Maritime Protection and Indemnity (P&I) Club Gard on Wednesday (30 March) issued an alert indicating members and clients reporting operational problems that may be caused by contaminated bunkers, mostly HSFO, stemmed in Singapore in the first quarter of 2022:

We refer to Veritas Petroleum Services’ (VPS) Alert No. 05/2022 dated 11 March 2022 reporting that high levels of chlorinated hydrocarbons have been noted in fuel samples of HSFO deliveries from Singapore. While the deliveries were made by different suppliers during this time, the ISO 8217, Table 2 test requirements were met. The presence of contaminants was found during enhanced testing – GC-MS (Gas Chromatography- Mass Spectrometer), which revealed chlorinated hydrocarbons and organic chlorides. Gard Members can access the VPS Alert here.

VPS advises that the consequences of such contamination include worn out fuel pumps, fuel valve problems and subsequently the main or auxiliary engines failing to start. Gard insured vessels have experienced operational issues that may be related to contaminated stems including blackouts, loss of propulsion, high exhaust temperature deviation and excessive sludging in the fuel system. In some cases, the vessels even required a tow to port. The long terms effect of these contaminants on the machinery, if any, are not yet known.

Subsequent to the VPS alert, Gard also contacted other industry organizations to ascertain if they have had similar experiences. We have not received feedback at the time of drafting this alert although we have been made aware that a number of testing laboratories have published client alerts on this issue that corroborate the VPS findings. We would like to mention that these findings do not reflect the overall quality of bunkers supplied in Singapore.

Given that Gard has experienced a few severe cases of main engine breakdown, we would reiterate some of the recommendations in the VPS alert  as well as Gard’s previous advice on additional testing mentioned in our Insight “Contaminated bunker issue continues to spread” which related to the spate of contaminated bunkers originating in Houston in 2018 and 2019.

Key recommendations

  1. Ship’s crew on vessels that have recently stemmed HSFO bunkers in Singapore should be aware of the possible presence of chlorinated hydrocarbons and the potential effects on the vessel operation.
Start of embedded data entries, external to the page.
Learned estimates of DFT results for real and hypothetical materials.

When the (21-30) face of GePbSe3Sn (space group P3m1, #156) is calculated with ML-r2SCAN, the VBM depth below vacuum is 4.60 eV.

We ran ML-r2SCAN on O7Sb2Sr2 (space group P-1, #2) (remark: without LO-TO splitting) and found that its highest Γ-point phonon frequency is 785 cm-1.

When the (021) surface of La2ZnO4 (space group C2/m) (from the bulk band edges) is calculated with ML-r2SCAN, the VBM depth below vacuum is 5.31 eV.

When Pt alloyed with Hf (T = 500 K) is calculated with ML-r2SCAN, the Gibbs free energy of grain boundary segregation is -0.07 eV.

When amorphous As32Ti5Se40Te23 is calculated with ML-r2SCAN+rVV10 (remark: a learned potential made the glass), the mass density (ρ) is 4.78 g/cm^3.

We ran ML-r2SCAN+D4 on the (031) face of IO9PrV2 (space group Pbcm, #57) (remark: 4f levels left out) and found that its VBM depth below vacuum is 7.44 eV.

We ran ML-r2SCAN+U on MnWMoO6 (manganese tungsten molybdenum oxide) (space group Pc, #7) and found that its K0 is 182 GPa.

We ran ML-r2SCAN on ZnReO3 (zinc rhenium oxide) (space group R32, #155) (at 300 K) and found that its phonon thermal conductivity of the isotopically pure crystal is 3.9 W/(m·K).

When the (100) face of BaSnNbN3 (barium tin niobium nitride) (space group C2, #5) is calculated with ML-r2SCAN, the surface energy γ is 0.68 J m⁻².

We ran ML-r2SCAN with HSE06 band edges on ErGa3 on AlGaN2(000-1) (remark: this method failed a lab check; 4f levels left out) and found that its n-type SBH is 2.00 eV.

We ran ML-r2SCAN+rVV10 on amorphous Al0.52Mg0.23Hf0.18Nb0.07O1.545 (remark: a learned potential made the glass) and found that its mass density (ρ) is 4.78 g/cm^3.

We ran ML-r2SCAN with HSE06 band edges on Ga2AsSb(001) contacted by V2Ga5 (remark: this method failed a lab check) and found that its n-type SBH is 0.19 eV.

When FeAs4 (iron arsenide) (space group C2/c, #15) (temperature: 300) is calculated with ML-r2SCAN, the average lattice thermal conductivity κL at 300 K without isotope scattering (Boltzmann transport equation, r2SCAN) is 21.1 W/(m·K).

When a vanadium dopant on a Sb site in RbSb2 (rubidium antimonide) (space group C2/m, #12) is calculated with ML-r2SCAN+rVV10 with HSE06 band edges (remark: further charges may be stable), the acceptor ionization energy (0/-1) is 0.59 eV.

When the H_i defect in Be7HgPo4Te4 (space group C2, #5) is calculated with an ML model of the study of a defect (r2SCAN, against HSE06's band edges) (remark: further charges may be stable), the energy of formation of the defect with the Fermi energy at the gap centre, in the growth limit that favours it is 1.31 eV.

We ran ML-r2SCAN+rVV10 with HSE06 band edges on Fe on S's site in MnFe2S4 (space group I-4) (in the growth that favours it most) (remark: further charges may be stable) and found that its formation energy ΔEf with the Fermi level at the center of the bandgap is 2.88 eV.

When SrNb2O6 (strontium niobium oxide) (space group P63, #173) is calculated with ML-r2SCAN, the E_form is -3.07 eV per atom.

We ran ML-r2SCAN+rVV10 on InPtF4 (indium platinum fluoride) (space group Pnma, #62) and found that its K0 is 54 GPa.

We ran ML-r2SCAN and r2SCAN+rVV10 on Mg2SeTe2Zn (space group Cmc21, #36) and found that its static k value is 8.0.

When the (110) face of MgTa2N4 (magnesium tantalum nitride) (space group Fd-3m, #227) (from the bulk band edges) is calculated with ML-r2SCAN, the VBM depth below vacuum is 4.40 eV.

We ran ML-r2SCAN+rVV10 on amorphous Hf65Zr35 oxide (remark: a learned potential made the glass) and found that its energy of formation ΔEf is -3.71 eV per atom.

When the a-SiO2/a-HfO2 interface with Sc–Po oxide interlayer (cation ratio 50:50, total cation dose 10.9×10¹⁴ cm⁻²) is calculated with ML-r2SCAN (remark: a learned potential made the glass; this method failed a lab check; the HfO2 is largely crystalline), the threshold voltage shift is -0.675 V.

When the (110) face of MoO3 (molybdenum oxide) (space group P4bm, #100) is calculated with ML-r2SCAN, the surface energy γ is 0.38 J m⁻².

We ran ML-r2SCAN with HSE06 band edges on InAlP2(001) contacted by ReO3 (remark: this method failed a lab check) and found that its n-type SBH is 1.55 eV.

When the HfO2/largely disordered AlAu interface is calculated with ML-r2SCAN (remark: a learned potential made the glass; this method failed a lab check), the effective gate work function φm,eff is 3.64 eV.

We ran ML-r2SCAN+U on BLaS3 (space group I4/mmm, #139) and found that its predicted E_gap is 1.96 eV.

When Si(110) contacted by ScCo is calculated with ML-r2SCAN with HSE06 band edges (remark: this method failed a lab check), the n-type SBH is 0.28 eV.

We ran ML-r2SCAN+rVV10 on amorphous B35Si33In32 oxide (remark: a learned potential made the glass) and found that its mass density (ρ) is 3.73 g/cm^3.

When the Ba0.5Sr0.5HfO3/SrZr0.5Hf0.5O3 heterojunction, coherently strained to (001)-oriented SrSnO3 is calculated with an ML model of a dielectric-dependent hybrid with spin–orbit coupling (remark: this method failed a lab check), the Ec(second layer) - Ec(first layer) is 0.10 eV.

We ran ML-r2SCAN on N6Na3O12Rh (space group R-3m, #166) and found that its hole mass is 4.0 mₑ.

When AuGaS2 (gold gallium sulfide) (space group Pc, #7) is calculated with ML-rev-vdW-DF2, the predicted E_gap is 1.30 eV.

When amorphous Cr68Si25Ir7 is calculated with ML-r2SCAN (remark: a learned potential made the glass; the modulus is about 15% above a fully relaxed glass's), the Young's modulus is 153 GPa.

Before using the fuel, owners, operators and charterers may consider seeking assurances from the supplier that the fuel has been tested for chlorinated hydrocarbons and request documentation of the results. At this time, the affected fuel seems to be limited to HFSO, that is, fuel that is intended for consumption by vessels fitted with scrubbers in order to comply with MARPOL sulphur emission standards. This alert does not apply to distillates.
  2. Owners and managers should consider arranging for testing of samples taken before and after the fuel treatment plant to gauge the fuel oil quality at the engine inlet. This will indicate whether the purification system is functioning optimally. It could give early indications of increased engine wear-and-tear and will assist in resolving fuel quality disputes.
  3. On testing requirements for manifold delivery samples, owners and managers can consider ordering investigative analysis, beyond what is required as per Table 2 of ISO 8217, especially when the vessel is experiencing operational issues. Advanced tests such as GC-MS may help to identify contaminants that could cause damage to the main or auxiliary engines.
  4. Owners and charterers should be aware that bunker supply contracts contain various time limits and methods for notification to the bunker provider of problematic fuel. The purchaser should review the bunker sale contract terms and conditions carefully and provide timely notice of operational problems that may be related to the fuel supplied.
  5. Having a constructive dialogue with the bunker suppliers before taking on bunkers to discuss the concerns related to the possible presence of chlorinated hydrocarbons in HSFO can also yield positive results.
  6. Lastly, bunker samples taken at the time of delivery will be relevant evidence that may help to resolve a dispute between owners and charterers regarding the compliance of the fuel supplied as well as between seller and purchaser under the bunker sale contract. For more information please refer to our alertand poster on bunker sampling.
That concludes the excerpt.